__Instructions to follow__.
The response must consist of the lines below from the one with "for Mo₂Co₃Al [Cmmm]?" through the one with "ordered Ti0.5Zr0.5O2 (Cmmm), with", exactly as they appear and with both ends kept.
|---|
r2SCAN predicts that Sr_K (10-fold site) in tetragonal K₃PdH₅ (space group P4/mbm, tetragonal) (1/12 substitution) (remark: doubtful: the moment doesn't fit the electron count, so bands are partly filled on this k-mesh) has a total spin moment m_s of the cell of 0.591 μ_B and a highest spin moment of any atom of 0.026 μ_B.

First-principles data

Compound  Space group  System  Functional  Remark  Result  lab value
orthorhombic CdP2  -  substitutional Sc on the Cd site (Sc_Cd), sublattice concentration 1/16  HISS  doubtful  theoretical largest energy gap near the Fermi level 1.162 eV  undoped CdP2 (phase not stated): band gap 2.02 eV
Ba2SrCaO4  P4/mmm  -  HSE12  -  CBM effective mass 0.51 m0  -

DFT results

Q: What does SOGGA11 give for Sc₂SnSe [Cmcm]?
A: The volume is 22.9 Å³/atom.

Task: estimate the LAK result for BaTiO₃ [P3m1].
Answer: volume 14.2 Å³/atom
Experimentally, BaTiO3 (R3m) has a volume of 12.83 Å³/atom (diffraction).

Q: What does PET-OMat-S (machine-learned potential) give for Mo₂Co₃Al [Cmmm]?
A: The volume is 12.6 Å³/atom.

Task: estimate the PET-OMat-S+D3(BJ) (machine-learned potential) result for SbAsTe₃ [Pm] (Pm order with 50% unlike pairs).
Answer: volume 30.7 Å³/atom

Task: estimate the PET-OMAD-S (machine-learned potential) result for Cu3Ti-type Cu₃Sn.
Answer: volume 13.8 Å³/atom
In experiments on it, the volume is 14.05 Å³/atom (diffraction).

Q: What does PET-OMat-S (machine-learned potential) give for Cr₂Mn₃Al [P4/mmm] (at 2.5 GPa)?
A: The volume is 11.3 Å³/atom.

Task: estimate the DFT-LDA result for AgTlO2 [R-3m].
Answer: volume 15.9 Å³/atom

Q: What does r²SCAN give for Sr₂MnWO₆ [P2₁/c] (+0.8% biaxial strain in the (100) plane) (remark: not the ground state)?
A: The volume is 13.0 Å³/atom.
In experiments on unstrained Sr2MnWO6 (P21/c), the volume is 12.92 Å³/atom (diffraction).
Calculated properties

Mo2WS6, freestanding sheet, ε_biax = +1.6% in plane by GFN1-xTB (tight binding) -> theoretical Eg 1.23 eV
SiGe (Cm) by PBEsol -> minimum pair distance r_min around Si sites 2.350 Å
ordered Cd0.5Zn0.5Se (P6_3mc) by PET-MAD-S 1.6 (machine-learned potential) -> formation enthalpy -0.79 eV atom⁻¹
tungsten sulfide selenide (P-3m1) by r2SCAN+D3(BJ) -> formation enthalpy -0.78 eV atom⁻¹
niobium monophosphide (P-6m2) by SCAN -> formation enthalpy -1.07 eV atom⁻¹
ordered Ti0.5Zr0.5O2 (Cmmm), with the lattice vectors of HfZrO4 by PBE (remark: doubtful) -> average electron effective mass 1.11 m_e
MnVTa2 (P2/m), (001)-plane biaxial strain: -1% by SCAN -> average DOS within approximately ±0.2 eV of the Fermi level 0.935 states/eV per atom, avg. Fermi velocity vF 3.878 10⁵ m/s
TaCsS3 (P6_3mc), (0001)-plane biaxial strain: -1% by PET-OMat-S (machine-learned potential) -> E_strained − E_unstrained 0.553 meV atom⁻¹, avg. in-plane stress (+ = tension) -0.299 GPa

DFT results

According to SevenNet-l3i5 (machine-learned potential), the Fe-Ru-Co-Ga compound Fe$_2$RuCo$_3$Ga$_6$ (C2/m) (remark: doubtful: the cell and its end members may not have kept one structure) has a FeCoGa$_2$–RuCoGa$_2$ mixing energy (P4/mmm endmembers as reference) of 14.58 meV atom⁻¹.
With PBEsol, we obtain for σ-nickel pyrophosphate (-2% isotropic strain within the (001) plane) (remark: not the ground state) a longest center-to-vertex distance in the O coordination polyhedron of 1.558 Å and a lattice strain Δd/d0 of the (001) planes of 2.170 %. Calculations on K5AuO2I2 (space group Pbam) (at 2 GPa) with PBEsol yield a longest center-to-vertex distance in the O coordination polyhedron of 2.011 Å and a relative change in volume ΔV/V0 of -6.630 %. Calculations on double perovskite TiLa₂MgO₆ (+1% [100] uniaxial strain) with PBE yield a longest center-to-vertex distance in the O coordination polyhedron of 2.109 Å and a mean strain normal to the load axis of -0.309 %. Calculations on WNb2VO8 (space group Pm) (+3% uniaxial strain along [100]) with PBEsol yield a longest center-to-vertex distance in the O coordination polyhedron of 2.071 Å and a mean strain normal to the load axis of -1.230 %. Calculations on Ge₂N₂O (space group Cmc2₁, no. 36) (-0.5% isotropic strain within the (001) plane) with PBEsol yield a longest center-to-vertex distance in the O coordination polyhedron of 1.766 Å and a lattice strain Δd/d0 of the (001) planes of 0.082 %. Calculations on Zr₂PbBaO₆ (space group Pmm2, no. 25) (+1.5% isotropic strain within the (100) plane) with PBEsol yield a longest center-to-vertex distance in the O coordination polyhedron of 2.263 Å and a lattice strain Δd/d0 of the (100) planes of -0.940 %. With PBEsol, we obtain for In2PO5 (space group P-1) a longest center-to-vertex distance in the O coordination polyhedron of 2.265 Å. With PBEsol, we obtain for TaPb₂LaO₆ (space group C2/m, no. 12) (-1.5% isotropic strain within the (001) plane) a longest center-to-vertex distance in the O coordination polyhedron of 2.011 Å and a lattice strain Δd/d0 of the (001) planes of 2.168 %.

V_C near the interface of 4H-SiC with SiO₂ on both polar c-plane faces, 0.6 Å into 4H-SiC from interface 2 (C face, (000-1), 4H-SiC/SiO₂), site bonded to 4 Si by HISS (remark: one site in one model; the defect moves or rebonds away from this site; the same calculation in HSE06 missed its lab check) → defect level (+2/+1) above E_V of 4H-SiC 1.67 eV, defect level (+1/0) above E_V of 4H-SiC 2.35 eV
|---|
__Written response__.
Q: What does PET-OMat-S (machine-learned potential) give for Mo₂Co₃Al [Cmmm]?
A: The volume is 12.6 Å³/atom.

Task: estimate the PET-OMat-S+D3(BJ) (machine-learned potential) result for SbAsTe₃ [Pm] (Pm order with 50% unlike pairs).
Answer: volume 30.7 Å³/atom

Task: estimate the PET-OMAD-S (machine-learned potential) result for Cu3Ti-type Cu₃Sn.
Answer: volume 13.8 Å³/atom
In experiments on it, the volume is 14.05 Å³/atom (diffraction).

Q: What does PET-OMat-S (machine-learned potential) give for Cr₂Mn₃Al [P4/mmm] (at 2.5 GPa)?
A: The volume is 11.3 Å³/atom.

Task: estimate the DFT-LDA result for AgTlO2 [R-3m].
Answer: volume 15.9 Å³/atom

Q: What does r²SCAN give for Sr₂MnWO₆ [P2₁/c] (+0.8% biaxial strain in the (100) plane) (remark: not the ground state)?
A: The volume is 13.0 Å³/atom.
In experiments on unstrained Sr2MnWO6 (P21/c), the volume is 12.92 Å³/atom (diffraction).
Calculated properties

Mo2WS6, freestanding sheet, ε_biax = +1.6% in plane by GFN1-xTB (tight binding) -> theoretical Eg 1.23 eV
SiGe (Cm) by PBEsol -> minimum pair distance r_min around Si sites 2.350 Å
ordered Cd0.5Zn0.5Se (P6_3mc) by PET-MAD-S 1.6 (machine-learned potential) -> formation enthalpy -0.79 eV atom⁻¹
tungsten sulfide selenide (P-3m1) by r2SCAN+D3(BJ) -> formation enthalpy -0.78 eV atom⁻¹
niobium monophosphide (P-6m2) by SCAN -> formation enthalpy -1.07 eV atom⁻¹
ordered Ti0.5Zr0.5O2 (Cmmm), with the lattice vectors of HfZrO4 by PBE (remark: doubtful) -> average electron effective mass 1.11 m_e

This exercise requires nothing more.